When you decorate an object, you typically don't know very much about the object because you are implementing a thin common interface. The interface could be fine for your algorithm when you first implement it, but change can be problematic.

Consider this example about a paint program. I love it because it illustrates two problems I see with the pattern.

One of the decorators is to fill the shape. How do you plan to fill a shape if the only thing you know about the shape is the common interface? At least if it was a program to paint only rectangles something not too ugly could be done keeping that same class design, but painting rectangles seems a contrived example...

Second is, how many things can you do when painting a shape? Basically just different types of border and different types of fill. Maybe shadow and text. The point is, if there are just one or two types of possible decorations, Decorator could be an over engineered solution.

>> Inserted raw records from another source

compound	space group	case	measured	method	remark	result
AgVOSe	Pmm2	N-on-O substitution, 25% N substitution	-	r2SCAN	-	lattice constant a 3.480 Å; lattice constant b 3.806 Å; lattice constant c 5.563 Å; mean distance from the doped site to its 2 nearest neighbours 1.843 Å; change in volume per atom -0.843 %
PtNiSi2	P4mm	neutral Ni vacancy, supercell size: 32 atoms	-	LDA	-	density of states within about 0.4 eV of the Fermi level 0.282 states/eV per atom
Fe2TeO6	P42/mnm	-	ordered moment = 4.19 μB (powder, for Fe, 4.2 K, neutron diffraction)	PBEsol	-	density of states within about 0.4 eV of the Fermi level 0.469 states/eV per atom; spin polarisation near the Fermi level -49.52 %; largest spin moment on one atom 1.054 μB
ordered In0.2Ga0.8Sb	Cm	-	-	PBEsol	-	lattice constant a 14.53 Å; lattice constant b 4.373 Å; lattice constant c 10.74 Å
MgSiN2	P3m1	(11-20) surface, 4.6 Å film	-	PBEsol	-	electron affinity 3.63 eV
CsGeBr2Cl	Cm	(010)-oriented surface, film 16.0 angstroms in thickness	-	HSE06@PBE	-	computed band gap 3.05 eV
Y2ScGaN4	Cm	(010)-oriented surface, film 8.1 angstroms in thickness	-	PW91	-	electron affinity 2.50 eV
NbVN2	P-6	neutral antisite Nb on the vanadium sublattice (site 2 of 3), supercell size: 36 atoms	-	r2SCAN+D3(BJ)-ATM	-	density of states within about 0.4 eV of the Fermi level 0.138 states/eV per atom
double perovskite Ba2NaOsO6	-	neutral O vacancy, supercell size: 30 atoms	-	PBE	-	largest spin moment on one atom 0.642 μB
Li2CuS2	P-4m2	-1.5% biaxial strain in the (001) plane, indexed on the ordered cell	-	PBE	-	lattice constant a 3.753 Å; lattice constant c 5.981 Å
Te	Pm-3m	(111)-oriented surface, film 10.9 angstroms in thickness	-	PBEsol	-	surface energy 0.35 J/m²
WMoSTe3	Pmc21	-	-	LDA	-	computed smallest direct gap 0.805 eV
Ag4In2SnSb	Pmm2	neutral antisite Ag on the Sn sublattice, supercell size: 32 atoms	-	PBE	-	mean outward shift of the defect site's first shell of neighbours -0.189 Å; largest shift of a host atom 0.905 Å
Zn2STe	R3m	(11-20) surface, 8.1 Å film	-	revPBE	-	ionization potential 5.39 eV
W2CSi	P-6m2	(11-20)-oriented surface, film 10.4 angstroms in thickness	-	PBEsol	-	mean distance to the nearest neighbour 2.216 Å; distance between the film's outermost nuclei 9.141 Å; shortest distance between two atoms 1.993 Å
NbWS4	Pmma	atomically thin sheet, 1L nanosheet	-	PBE	doubtful: it includes the strain energy of another functional's geometry	formation energy -0.93 eV per atom
dhcp Al	P63/mmc	-	-	PBEsol	doubtful	density of states within about 0.4 eV of the Fermi level 0.445 states/eV per atom
Cd4SSeTe2	Cm	(010)-oriented surface, film 8.8 angstroms in thickness	-	PBEsol	-	mean distance to the nearest neighbour 2.593 Å; distance between the film's outermost nuclei 7.529 Å; shortest distance between two atoms 2.470 Å
TiMoCu2	Pmn21	(100)-oriented surface, film 6.6 angstroms in thickness	-	PBEsol	doubtful: it includes the strain energy of another functional's geometry	surface energy 2.22 J/m²
ordered Cd0.5Zn0.5O	P3m1	Ga-on-Cd substitution (site 1 of 3), 1 of 9 replaced	-	PBE	-	lattice constant a 3.440 Å; lattice constant c 16.82 Å; mean distance from the doped site to its 4 nearest neighbours 1.892 Å; change in volume per atom -1.855 %
TiMo3Se3Te5	P3m1	As substituting for Se (site 3 of 3), 1 in 9	-	LDA	-	substitution energy 1.17 eV
CaGeSi	R3m	(11-20)-oriented surface, film 9.8 angstroms in thickness	-	PBE+D3(BJ)	doubtful: the gap is so narrow that the bands may be crossed or inverted	computed band gap 0.13 eV
Pt3Pd3GeSi2	P31m	-	-	PBE	-	density of states within about 0.4 eV of the Fermi level 0.213 states/eV per atom
CaBr2	-	thin (001)-oriented layer, ~11 Å thick, outermost Ca replaced by Sr	-	PBE	-	ionization potential 6.01 eV
Hf2Se3S	Cm	sheet, 2 layers	-	PBE0@PBE	-	ionization potential 6.38 eV
zinc-blende AlAs	F-43m	Se substituting for As, 1 in 16	-	PBE+D3	doubtful	net spin moment of the cell 0.124 μB; largest spin moment on one atom 0.013 μB
CdZn3SSe3	R3m	neutral S vacancy, supercell size: 32 atoms	-	HSE06@PBE	-	computed widest gap near the Fermi level 2.487 eV; computed gap between filled and empty levels 2.487 eV
Ta3Ge5Si	C2	neutral Ta vacancy (next to 9 Ge and 1 Si), 27-atom cell, from the pure elements	-	PET-OMat-S (machine-learned potential)	-	formation energy 2.44 eV
NbWMo	-	thin (010)-oriented layer, film thickness ~9 Å, plane indexed on the ordered lattice, Co replacing the outermost Mo atoms	-	revPBE	-	work function 3.85 eV
ordered AlAs0.5Sb0.5	P3m1	-	-	PBEsol	-	computed smallest direct gap 0.330 eV
6H-CdI2	P3m1	atomically thin sheet, 2 layers thick	-	HSE06	-	electron affinity 3.62 eV
Ca2PtZn	Amm2	-	-	PET-OMat-S (machine-learned potential)	-	volume 24.8 Å³ per atom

An even more important problem, I think, is that every single wrapper plus the object executes its action (the implementation of the target method in the abstract Decorator class is delegate.operation()). So what happens when the requirements change and we shouldn't execute one after another anymore but rather one should supercede the others or the behaviour of a wrapper should depend on some value of the wrapee object.

As you say, I suspect the pattern is hardly ever used because you'd need stable requirements, several types of decorators to justify the overhead and true wrapping behavior where the value of the wrapee is always inconsequential.

In fact the only sensible examples that I could find are those in the Java core libraries, such as InputStream.

Another non-sensical example appears in the Head First book that you mention, where they use it to calculate the price of the coffee, where they create a litany of classes to calculate the price of a coffee (each class is exclusively used to add a new cost to the total!)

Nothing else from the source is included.